## GOAL OF THE EXERCISE
According to the court judgment on the application for an extension of time, what kind of program did the pre-sentence report say the applicant would benefit from completing?

## READING TEXT
The applicant on 3 October 2005 filed an application for an extension of time within which to appeal stating as the ground of his application, "I though [sic] my solicitor was handling my appeal and that is why I withdrew the appeal previously. Also I was waiting for approval from Legal Aid Queensland." His application was then almost 12 months out of time.
Although his application relates to both his conviction and his sentence, his proposed grounds of appeal only seem to be concerned with his sentence but he states today, in representing himself in this application, that he also wants to set aside his pleas of guilty.
His application states:
"The sentence was manifestly excessive. Also it was not stated to the District Court Judge Shanahan - that there had been fraud on my credit union accounts. I had been using accountant Greg Dorge from Don and Ken Haywood Accountants to try and trace where the money was being taken from, they gave me a list of transactions to try and find on my statements except my safe deposit box which was at ANZ Sandgate had the statements these were taken from my safe deposit box - when asked the Manager what had happen [sic] she stated it was mistaken identity - she was also advised previously before this happen [sic] that this could happen."
The applicant pleaded guilty in open court and when legally represented. He has not demonstrated any reason to set aside his pleas of guilty which were regularly entered by him. The matters referred to in his application relating to frauds committed upon him do not appear to have any direct relevance to his present application before this Court.
The offences occurred in this way. The magistrate attempted to explain to the applicant his rights and also the difficulties he faced with his application before the magistrate under the Domestic and Family Violence Protection Act 1989 (Qld) in respect of the applicant's former wife. The applicant then became frustrated and said, "I'm sick and tired of this court process. Now I'm going to start taking the matters in my own hand. Okay. Because I am tired and sick of it. I've been to the Brisbane Magistrates Court, I've been to Petrie. If I see you again" referring to the magistrate, "I'll put a bullet in your brain." The magistrate ordered that the applicant be arrested. The applicant then struggled with the police officer who followed the magistrate's order and the clerk of the court who came to the police officer's assistance. Each officer suffered some injuries including bruising and scratching and each required physiotherapy.
The applicant was 44 years at sentence and 42 when he committed the offences. He had no criminal history. The pre-sentence report recommended that he be considered for probation and that he would benefit from completing an anger management program.
The learned sentencing judge rightly considered the applicant's conduct was very serious, especially as it involved violence within the courtroom itself so that an actual period of custody was warranted. The sentence imposed, the custodial aspect of which has now been served, was appropriate in the circumstances. Principles of general and particular deterrence supported an actual period in custody even though the applicant had no prior criminal history, had pleaded guilty and was obviously distraught because of his personal circumstances.
Serious courtroom threats to judicial officers followed by courtroom violence to court officers strike at the essence of the justice system and the rule of law, cornerstones of democratic government. It follows that the interests of justice do not require this Court to set aside the abandonment and reinstate his abandoned application to appeal against sentence nor would there be any utility in extending time for him to apply for leave to appeal against sentence or conviction because such an application would inevitably fail.
I would refuse his application for an extension of time within which to appeal. If there be an application under Criminal Practice Rules 1999 rule 69 I would also refuse that application.
McPHERSON JA: I agree.
MUIR J: I agree.
THE PRESIDENT: That is the order of the Court. Your application is refused.

## RECORDED INFORMATION
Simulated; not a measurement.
{"formula": "Ba2Cu2US5", "space_group": "C2/m", "property": "electric field gradients and quadrupole couplings", "method": {"name": "r²SCAN", "program": "dft", "known_error": "In our tests on 74 crystals, none a known magnet or with a U, 83 quadrupole couplings lay typically 10% from the measured ones, but small ones can be far off, and in four salts with nearly degenerate d orbitals Fe's Mössbauer splittings were mostly 1.6 to 3 times too large."}, "notes": ["The gradients are for atoms at rest. Vzz is the tensor's principal value of largest size. A coupling is the size of eQVzz/h, for the isotope's tabulated quadrupole moment Q (Stone, IAEA, INDC(NDS)-0833, 2021). A site's number counts its element's sites in the structure's order.", "Spin–orbit coupling is left out, which can move the gradients at and beside U. In our tests it moved some heavy elements' by next to nothing, and Bi's in Bi₂Se₃ by over half.", "The gradients are those of the magnetic state, whose order, uneven filling of the orbitals or slight distortion can give a site a gradient or an asymmetry that the structure's symmetry forbids. Where it makes a site's atoms differ, the largest is given. An NQR line leaves out the hyperfine field of that order, which would split it.", "The remaining notes are on the crystal's structure and ground state.", "A partly filled 5f shell has several states in r²SCAN, and a calculation can end in one that is up to 0.1 eV per atom above the lowest, with another gap and another ranking of the magnetic orders.", "The ground state's moments on uranium are the spins alone, without the orbital moments that spin–orbit coupling brings. The real moments on uranium, and their order, may be quite different, or they may vanish.", "r²SCAN puts the filled 5f levels of uranium too high and the empty ones too low, so the real gap may be much wider than r²SCAN's.", "r²SCAN can choose the wrong magnetic order, or give one to a crystal that really has none."], "caution": "Some of these results are doubtful; see the notes after them.", "structure": {"cell": {"a": 13.632, "b": 4.087, "c": 9.367, "beta": 115.99}, "sites": [["Ba", "4i", 0.1765, 0, 0.6991], ["Cu", "4i", 0.4474, 0, 0.7022], ["U", "2a", 0, 0, 0], ["S", "2d", 0, 0.5, 0.5], ["S", "4i", 0.1433, 0, 0.3071], ["S", "4i", 0.3888, 0, 0.0653]], "relaxed_in": "r²SCAN", "starting_structure": "a calculated one from the Materials Project"}, "values": {"sites": {"Ba": {"Vzz_1e21_V_per_m2": -5.59, "asymmetry": 0.84, "isotope": "137Ba", "quadrupole_coupling_size_MHz": 31.9, "highest_NQR_line_MHz": 17.7}, "Cu": {"Vzz_1e21_V_per_m2": 2.2, "asymmetry": 0.51, "Vzz_axis": "towards a neighbouring S", "isotope": "63Cu", "quadrupole_coupling_size_MHz": 11.7, "highest_NQR_line_MHz": 6.09}, "U": {"Vzz_1e21_V_per_m2": null}, "S1": {"Vzz_1e21_V_per_m2": 7.57, "asymmetry": 0.31, "isotope": "33S", "quadrupole_coupling_size_MHz": 12.7, "highest_NQR_line_MHz": 6.46}, "S2": {"Vzz_1e21_V_per_m2": 5.15, "asymmetry": 0.69, "isotope": "33S", "quadrupole_coupling_size_MHz": 8.64, "highest_NQR_line_MHz": 4.66}, "S3": {"Vzz_1e21_V_per_m2": 4.08, "asymmetry": 0.03, "isotope": "33S", "quadrupole_coupling_size_MHz": 6.84, "highest_NQR_line_MHz": 3.42}}}, "ground_state": {"method": "r²SCAN", "program": "dft", "energy_above_hull_meV_per_atom": 0, "magnetic_order": "ferromagnetic", "kind_of_order_is_decided_in_this_method": false}, "notes_on_the_results": {"notes": ["In 10²¹ V/m², Vzz comes out as +11.8 (asymmetry 0.23) at U. That isn't given as a value, since the f shell may be partly filled, and this calculation can't be relied on for which of its orbitals are filled.", "By Löwdin's projections, Cu's d orbitals hold 9.75 electrons, and dxy + dx²−y² − (dxz + dyz)/2 − dz² is +0.02, with z along the axis of Vzz. These counts move charge from anions to cations, so they compare only between sites with like neighbours, and to about 0.03 electron. A positive imbalance makes Vzz more positive, but uneven p orbitals, which aren't counted, often outweigh it.", "Where the asymmetry is near 1, Vzz's sign and axis say little.", "The remaining notes are on the crystal's structure and ground state.", "The magnetic order is undecided, since the lowest states are too close to rank with confidence.", "The magnetic order is in doubt, since the runs that ranked the orders may have filled the orbitals differently."]}, "run_times": {"this_property": ["r²SCAN single point with electric field gradients (10 atoms, 189 k-points, spin-polarised): 42 s on 16 vCPUs (AMD EPYC).", "r²SCAN single point (10 atoms, 189 k-points, spin-polarised): 40 s on 16 vCPUs (AMD EPYC).", "Together these used 22 vCPU-minutes."]}}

## FINAL ANSWER
An anger management program.